Average execution time of workflow.

Fig. 6.
figure 6

CPU Usage Rate for 100 Workflows.

Fig. 7.
figure 7

CPU Usage Rate for 500 Workflows.

5 Conclusion

In this paper, our CWE has successfully achieved efficient workflow task scheduling across multi-cluster Kubernetes. CWE offers comprehensive workflow management functionalities, including task definition, dependency management, and execution sequencing. It also employs intelligent distributed scheduling strategies to allocate tasks to different clusters based on resource availability and workload conditions, thus enhancing the overall system efficiency and performance.

Our experimental results demonstrate a significant improvement in the workflow scheduling throughput of CWE compared to the state-of-the-art single-cluster workflow scheduling engine, Argo, with an approximate increase of around 31.61% in multi-cluster Kubernetes scenarios. This indicates the superior scheduling performance and scalability of CWE in multi-cluster environments.

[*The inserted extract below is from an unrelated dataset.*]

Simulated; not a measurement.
{"formula": "C11H14BCoF4", "space_group": "Cc", "property": "Bader charges", "method": {"name": "r²SCAN+rVV10, with Bader's analysis of the density", "program": "our DFT code", "known_error": "In our tests on over 100 crystals, our DFT code's and VASP's mean charges of an element differed by 0.01 e in the median, and by about 0.3 e at most, in perchlorates, where our DFT code's match a calculation with all the electrons."}, "notes": ["Sites are numbered by element in the order of the structure's list, and are given only where an element's atoms differ by 0.05 e or more.", "A Bader charge is not an oxidation state: in a salt it's usually smaller, and in an alloy it also counts how the atoms share the space.", "Our own script averages the atoms' charges, and gives any maximum of the density on a bond between two like atoms of a non-metal or metalloid to those atoms.", "The remaining notes are on the crystal's structure and ground state.", "In a crystal of molecules, the gap in r²SCAN+rVV10 was typically 35 to 45% narrower than by G₀W₀ in our tests."], "values": {"mean_charges_e": {"Co": 0.8, "B": 2.52, "C": -0.12, "H": 0.1, "F": -0.87}, "charges_of_unlike_sites_e": {"C1": -0.13, "C2": -0.13, "C3": -0.14, "C4": -0.03, "C5": -0.08, "C6": -0.13, "C7": -0.15, "C8": -0.15, "C9": -0.11, "C10": -0.13, "C11": -0.1, "H1": 0.13, "H2": 0.09, "H3": 0.06, "H4": 0.06, "H5": 0.16, "H6": 0.15, "H7": 0.09, "H8": 0.06, "H9": 0.08, "H10": 0.09, "H11": 0.13, "H12": 0.13, "H13": 0.11, "H14": 0.12}, "mean_basin_volumes_Å3": {"Co": 9.4, "B": 1.0, "C": 10.7, "H": 6.0, "F": 15.8}}, "structure": {"cell": {"a": 7.644, "b": 11.263, "c": 13.224, "beta": 99.22}, "sites": [["Co", "4a", 0.0023, 0.2159, 0.0038], ["B", "4a", 0.168, 0.4796, 0.7372], ["C", "4a", 0.036, 0.0552, 0.071], ["C", "4a", 0.0712, 0.0469, 0.969], ["C", "4a", 0.111, 0.1415, 0.1423], ["C", "4a", 0.1541, 0.1282, 0.8072], ["C", "4a", 0.171, 0.1315, 0.9217], ["C", "4a", 0.2528, 0.2497, 0.4218], ["C", "4a", 0.252, 0.243, 0.529], ["C", "4a", 0.261, 0.2256, 0.9792], ["C", "4a", 0.3771, 0.154, 0.5708], ["C", "4a", 0.3804, 0.1674, 0.3974], ["C", "4a", 0.4563, 0.1071, 0.4895], ["H", "4a", 0.0588, 0.4595, 0.9963], ["H", "4a", 0.0413, 0.1555, 0.2066], ["H", "4a", 0.0254, 0.0951, 0.7706], ["H", "4a", 0.1789, 0.2155, 0.7769], ["H", "4a", 0.178, 0.3119, 0.3696], ["H", "4a", 0.1761, 0.2984, 0.5728], ["H", "4a", 0.2504, 0.1615, 0.1569], ["H", "4a", 0.2565, 0.068, 0.7881], ["H", "4a", 0.2968, 0.2997, 0.9343], ["H", "4a", 0.3468, 0.2117, 0.0512], ["H", "4a", 0.4102, 0.1298, 0.6504], ["H", "4a", 0.4189, 0.1542, 0.3231], ["H", "4a", 0.422, 0.4948, 0.5871], ["H", "4a", 0.4905, 0.5145, 0.4181], ["F", "4a", 0.0499, 0.4092, 0.6697], ["F", "4a", 0.0754, 0.4709, 0.3103], ["F", "4a", 0.2365, 0.4296, 0.1831], ["F", "4a", 0.3067, 0.408, 0.7858]], "relaxed_in": "r²SCAN+rVV10", "starting_structure": "a measured one from the Crystallography Open Database"}, "ground_state": {"method": "r²SCAN+rVV10", "program": "our DFT code", "energy_above_hull_meV_per_atom": 113, "magnetic_order": "none"}, "notes_on_the_results": {"notes": ["The basins leave out 2% of the cell, where the density is under 0.001 electrons per bohr³.", "The remaining notes are on the crystal's structure and ground state.", "Its volume ends 8% smaller than in the measured structure from which it began. The calculation leaves out thermal and zero-point expansion."]}, "run_times": {"this_property": ["Our DFT code, r²SCAN+rVV10 single point with Bader charges (62 atoms, 75 k-points): 78 s on 16 vCPUs (Intel Xeon)."]}}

["C", 0.6667, 0.6667, 0.504], ["C", 0.8333, 0.0, 0.504], ["C", 0.6667, 0.1667, 0.504], ["C", 0.8333, 0.5, 0.504], ["C", 0.0, 0.8333, 0.504], ["C", 0.0, 0.3333, 0.504], ["Si", 0.1667, 0.6667, 0.4602], ["Si", 0.3333, 0.0, 0.4602], ["Si", 0.1667, 0.1667, 0.4602], ["Si", 0.3333, 0.5, 0.4602], ["Si", 0.5, 0.8333, 0.4602], ["Si", 0.5, 0.3333, 0.4602], ["Si", 0.6667, 0.6667, 0.4602], ["Si", 0.8333, 0.0, 0.4602], ["Si", 0.6667, 0.1667, 0.4602], ["Si", 0.8333, 0.5, 0.4602], ["Si", 0.0, 0.8333, 0.4602], ["Si", 0.0, 0.3333, 0.4602], ["C", 1.0, 0.5, 0.4457], ["C", 0.1667, 0.8333, 0.4457], ["C", 0.0, 0.0, 0.4457], ["C", 0.1667, 0.3333, 0.4457], ["C", 0.3333, 0.6667, 0.4457], ["C", 0.3333, 0.1667, 0.4457], ["C", 0.5, 0.5, 0.4457], ["C", 0.6667, 0.8333, 0.4457], ["C", 0.5, 1.0, 0.4457], ["C", 0.6667, 0.3333, 0.4457], ["C", 0.8333, 0.6667, 0.4457], ["C", 0.8333, 0.1667, 0.4457], ["Si", 1.0, 0.5, 0.4018], ["Si", 0.1667, 0.8333, 0.4018], ["Si", 0.0, 0.0, 0.4018], ["Si", 0.1667, 0.3333, 0.4018], ["Si", 0.3333, 0.6667, 0.4018], ["Si", 0.3333, 0.1667, 0.4018], ["Si", 0.5, 0.5, 0.4018], ["Si", 0.6667, 0.8333, 0.4018], ["Si", 0.5, 1.0, 0.4018], ["Si", 0.6667, 0.3333, 0.4018], ["Si", 0.8333, 0.6667, 0.4018], ["Si", 0.8333, 0.1667, 0.4018], ["C", 0.1667, 0.6667, 0.3872], ["C", 0.3333, 0.0, 0.3872], ["C", 0.1667, 0.1667, 0.3872], ["C", 0.3333, 0.5, 0.3872], ["C", 0.5, 0.8333, 0.3872], ["C", 0.5, 0.3333, 0.3872], ["C", 0.6667, 0.6667, 0.3872], ["C", 0.8333, 0.0, 0.3872], ["C", 0.6667, 0.1667, 0.3872], ["C", 0.8333, 0.5, 0.3872], ["C", 0.0, 0.8333, 0.3872], ["C", 0.0, 0.3333, 0.3872], ["H", 0.1667, 0.6667, 0.3624], ["H", 0.3333, 0.0, 0.3624], ["H", 0.1667, 0.1667, 0.3624], ["H", 0.3333, 0.5, 0.3624], ["H", 0.5, 0.8333, 0.3624], ["H", 0.5, 0.3333, 0.3624], ["H", 0.6667, 0.6667, 0.3624], ["H", 0.8333, 0.0, 0.3624], ["H", 0.6667, 0.1667, 0.3624], ["H", 0.8333, 0.5, 0.3624], ["H", 0.0, 0.8333, 0.3624], ["H", 0.0, 0.3333, 0.3624], ["Si", 0.0029, 0.4967, 0.9992], ["Si", 0.167, 0.8332, 0.0016], ["Si", 0.0017, 0.9992, 0.0008], ["Si", 0.1749, 0.3338, 0.9977], ["Si", 0.3358, 0.6674, 0.9996], ["Si", 0.335, 0.1661, 0.0001], ["Si", 0.5036, 0.5019, 0.9999], ["Si", 0.6694, 0.8331, 0.001], ["Si", 0.5031, 0.0016, 0.0007], ["Si", 0.6737, 0.3373, 0.0009], ["Si", 0.8352, 0.6655, 0.9993], ["Si", 0.8401, 0.1682, 0.9993], ["C", 0.1677, 0.6654, 0.014], ["C", 0.3351, 0.0002, 0.0149], ["C", 0.1687, 0.1663, 0.0145], ["C", 0.3362, 0.501, 0.0142], ["C", 0.5022, 0.8337, 0.0145], ["C", 0.5028, 0.3336, 0.0141], ["C", 0.6695, 0.6667, 0.0146], ["C", 0.8356, 0.0008, 0.0144], ["C", 0.6724, 0.1682, 0.0144], ["C", 0.8394, 0.502, 0.0147], ["C", 0.0001, 0.8327, 0.0149], ["C", 0.006, 0.3329, 0.0135], ["Si", 0.1666, 0.666, 0.0582], ["Si", 0.3336, 0.0003, 0.0586], ["Si", 0.167, 0.167, 0.0582], ["Si", 0.3335, 0.5, 0.058], ["Si", 0.5002, 0.8331, 0.0584], ["Si", 0.5002, 0.3334, 0.0582], ["Si", 0.667, 0.6664, 0.0584], ["Si", 0.8337, 0.0005, 0.0584], ["Si", 0.668, 0.1671, 0.0583], ["Si", 0.8347, 0.5006, 0.0583], ["Si", 0.9996, 0.8331, 0.0585], ["Si", 0.0013, 0.3333, 0.0578], ["C", 0.1667, 0.5,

In conclusion, as a multi-cluster workflow scheduling engine, CWE holds promising prospects for a wide range of applications. By providing flexible workflow management functionalities and intelligent distributed scheduling strategies, CWE significantly improves the efficiency and performance of workflow task scheduling in multi-cluster environments. Future research can focus on further refining the scheduling algorithms, optimizing resource management strategies, and expanding the capabilities of CWE to cater to the growing demands of containerized workflow tasks.